## [HOW TO COMPLETE THIS TASK]
All of the entries need to be repeated exactly. Leave nothing out.

## [DATASET CONTENT]
Calculated properties

WC run on Hg5SSe4 in R3m, (11-20) slab, film thickness 8.6 Å finished: electron affinity = 4.76 eV
PBE+D3(BJ) run on Al2InGaTeSe3 in Cm, 2D form, layer count 1 finished: cleaving energy = 0.29 J m-2
rev-vdW-DF2 run on Mg3I5Cl in P31m (remark: doubtful) finished: mh* (harmonic average over directions) = 0.671 m₀
GGA-PBEsol run on lithium magnesium nitride (LiMgN) in P42/mmc finished: cell volume per atom = 10.3 Å3/atom
GGA-PBEsol run on Hg4TeS3 in P-43m finished: highest Γ-point phonon frequency of the simulation cell = 246.6 cm-1, mixing enthalpy with respect to F-43m HgTe and F-43m HgS = 24.06 meV/atom
GGA-PBEsol run on Sn2Pt2S4TeSe3, 2D form (remark: doubtful) finished: electron affinity = 4.80 eV
GGA-PBE run on Mn-Al compound Mn3Al in Fm-3m (remark: not the ground state; doubtful: the run may have ended in a false, metastable or unconverged electronic or spin state) finished: E_f = -0.09 eV atom⁻¹
PBE+D2 run on GeSi5 in P3m1, neutral hydrogen in an interstitial position, 24-site supercell (remark: doubtful: the moment doesn't fit the electron count, so bands are partly filled on this k-mesh) finished: net μ_spin per cell = 0.599 μ_B, maximum spin magnetic moment on a single atom = 0.013 μ_B
DFT-LDA run on CuGaI3Br in Cm (remark: doubtful: it includes the strain energy of another functional's geometry) finished: E_f = -0.65 eV atom⁻¹
GGA-PBEsol run on Fe-Co-Pt compound Fe2CoPt in Cmcm, (001) slab, film thickness 8.1 Å finished: work function = 4.92 eV
PET-MAD-S 1.6 (machine-learned potential) run on NaLiSi4N6 in Cm finished: E_f = -1.28 eV atom⁻¹
GGA-PBE run on tetratantalum hafnium pentacarbide (HfTa4C5) in C2/m, phosphorus incorporated on the carbon sublattice (next to 6 Ta), substituted fraction x = 1/15 finished: mean density of states in a window of roughly ±0.4 eV centred on EF = 0.291 states/eV per atom
r²SCAN run on GaAl3P3As in R3m finished: theoretical largest eigenvalue gap in the neighborhood of the Fermi level = 1.692 eV, theoretical HOMO-LUMO gap = 1.692 eV
HSE run on ScIn3Te4 (scandium indium telluride), slab model of the (100) surface, approx. thickness 8 Å, S instead of the outermost Te finished: IP = 5.90 eV
HSE run on CsRbH2 in R-3m, (11-20) surface, 10.7 Å film finished: theoretical electronic band gap = 2.84 eV
PET-OMAD-S (machine-learned potential) run on FeNiSi2 (iron nickel silicide) in P21, (001) slab, film thickness 4.5 Å finished: specific surface energy = 1.81 J m-2
PET-MAD-S 1.6 (machine-learned potential) run on 4H-germanium finished: cell volume per atom = 23.0 Å3/atom [expt.: Ge (Fd-3m): volume 22.64 Å³/atom (298 K, diffraction)]
HSE06@PBE run on SiGe5N8 in Pm, neutral silicon on the germanium site (site 5 of 5), 28-site supercell finished: theoretical largest eigenvalue gap in the neighborhood of the Fermi level = 4.117 eV, theoretical HOMO-LUMO gap = 4.117 eV
r2SCAN+rVV10 run on WMoN2 (tungsten molybdenum nitride) in P3m1, (11-20) slab, film thickness 7.3 Å finished: specific surface energy = 1.69 J m-2
r²SCAN run on matlockite-type SrFCl in P4/nmm, S substituting for Cl, 1 in 8 finished: lattice parameter along the a axis = 4.125 Å, c lattice constant = 7.047 Å, mean distance between the dopant and its 13 nearest neighbours = 3.280 Å, relative change in mean atomic volume = 0.792 %
PBE+D3(BJ) run on Si4O7N in P1, two solute atoms near each other (remark: doubtful: it includes the strain energy of another functional's geometry) finished: pair interaction energy E_int (negative values indicate attraction) = 0.000 eV
DFT-LDA run on indium(II) telluride (InTe) in P63/mmc, 2D form, layer count 2 finished: IP = 5.13 eV
r2SCAN+rVV10 run on HfPtSSe3 in Pm, 2D form, layer count 1 (remark: doubtful) finished: electron affinity = 4.85 eV
GGA-PBE run on Co-Cu-Sn compound CoCuSn in P63/mmc, (11-20) slab, film thickness 8.5 Å (remark: doubtful: it includes the strain energy of another functional's geometry) finished: specific surface energy = 0.93 J m-2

## [EXERCISE OUTPUT]
Calculated properties

WC run on Hg5SSe4 in R3m, (11-20) slab, film thickness 8.6 Å finished: electron affinity = 4.76 eV
PBE+D3(BJ) run on Al2InGaTeSe3 in Cm, 2D form, layer count 1 finished: cleaving energy = 0.29 J m-2
rev-vdW-DF2 run on Mg3I5Cl in P31m (remark: doubtful) finished: mh* (harmonic average over directions) = 0.671 m₀
GGA-PBEsol run on lithium magnesium nitride (LiMgN) in P42/mmc finished: cell volume per atom = 10.3 Å3/atom
GGA-PBEsol run on Hg4TeS3 in P-43m finished: highest Γ-point phonon frequency of the simulation cell = 246.6 cm-1, mixing enthalpy with respect to F-43m HgTe and F-43m HgS = 24.06 meV/atom
GGA-PBEsol run on Sn2Pt2S4TeSe3, 2D form (remark: doubtful) finished: electron affinity = 4.80 eV
GGA-PBE run on Mn-Al compound Mn3Al in Fm-3m (remark: not the ground state; doubtful: the run may have ended in a false, metastable or unconverged electronic or spin state) finished: E_f = -0.09 eV atom⁻¹
PBE+D2 run on GeSi5 in P3m1, neutral hydrogen in an interstitial position, 24-site supercell (remark: doubtful: the moment doesn't fit the electron count, so bands are partly filled on this k-mesh) finished: net μ_spin per cell = 0.599 μ_B, maximum spin magnetic moment on a single atom = 0.013 μ_B
DFT-LDA run on CuGaI3Br in Cm (remark: doubtful: it includes the strain energy of another functional's geometry) finished: E_f = -0.65 eV atom⁻¹
GGA-PBEsol run on Fe-Co-Pt compound Fe2CoPt in Cmcm, (001) slab, film thickness 8.1 Å finished: work function = 4.92 eV
PET-MAD-S 1.6 (machine-learned potential) run on NaLiSi4N6 in Cm finished: E_f = -1.28 eV atom⁻¹
GGA-PBE run on tetratantalum hafnium pentacarbide (HfTa4C5) in C2/m, phosphorus incorporated on the carbon sublattice (next to 6 Ta), substituted fraction x = 1/15 finished: mean density of states in a window of roughly ±0.4 eV centred on EF = 0.291 states/eV per atom
r²SCAN run on GaAl3P3As in R3m finished: theoretical largest eigenvalue gap in the neighborhood of the Fermi level = 1.692 eV, theoretical HOMO-LUMO gap = 1.692 eV
HSE run on ScIn3Te4 (scandium indium telluride), slab model of the (100) surface, approx. thickness 8 Å, S instead of the outermost Te finished: IP = 5.90 eV
HSE run on CsRbH2 in R-3m, (11-20) surface, 10.7 Å film finished: theoretical electronic band gap = 2.84 eV
PET-OMAD-S (machine-learned potential) run on FeNiSi2 (iron nickel silicide) in P21, (001) slab, film thickness 4.5 Å finished: specific surface energy = 1.81 J m-2
PET-MAD-S 1.6 (machine-learned potential) run on 4H-germanium finished: cell volume per atom = 23.0 Å3/atom [expt.: Ge (Fd-3m): volume 22.64 Å³/atom (298 K, diffraction)]
HSE06@PBE run on SiGe5N8 in Pm, neutral silicon on the germanium site (site 5 of 5), 28-site supercell finished: theoretical largest eigenvalue gap in the neighborhood of the Fermi level = 4.117 eV, theoretical HOMO-LUMO gap = 4.117 eV
r2SCAN+rVV10 run on WMoN2 (tungsten molybdenum nitride) in P3m1, (11-20) slab, film thickness 7.3 Å finished: specific surface energy = 1.69 J m-2
r²SCAN run on matlockite-type SrFCl in P4/nmm, S substituting for Cl, 1 in 8 finished: lattice parameter along the a axis = 4.125 Å, c lattice constant = 7.047 Å, mean distance between the dopant and its 13 nearest neighbours = 3.280 Å, relative change in mean atomic volume = 0.792 %
PBE+D3(BJ) run on Si4O7N in P1, two solute atoms near each other (remark: doubtful: it includes the strain energy of another functional's geometry) finished: pair interaction energy E_int (negative values indicate attraction) = 0.000 eV
DFT-LDA run on indium(II) telluride (InTe) in P63/mmc, 2D form, layer count 2 finished: IP = 5.13 eV
r2SCAN+rVV10 run on HfPtSSe3 in Pm, 2D form, layer count 1 (remark: doubtful) finished: electron affinity = 4.85 eV
GGA-PBE run on Co-Cu-Sn compound CoCuSn in P63/mmc, (11-20) slab, film thickness 8.5 Å (remark: doubtful: it includes the strain energy of another functional's geometry) finished: specific surface energy = 0.93 J m-2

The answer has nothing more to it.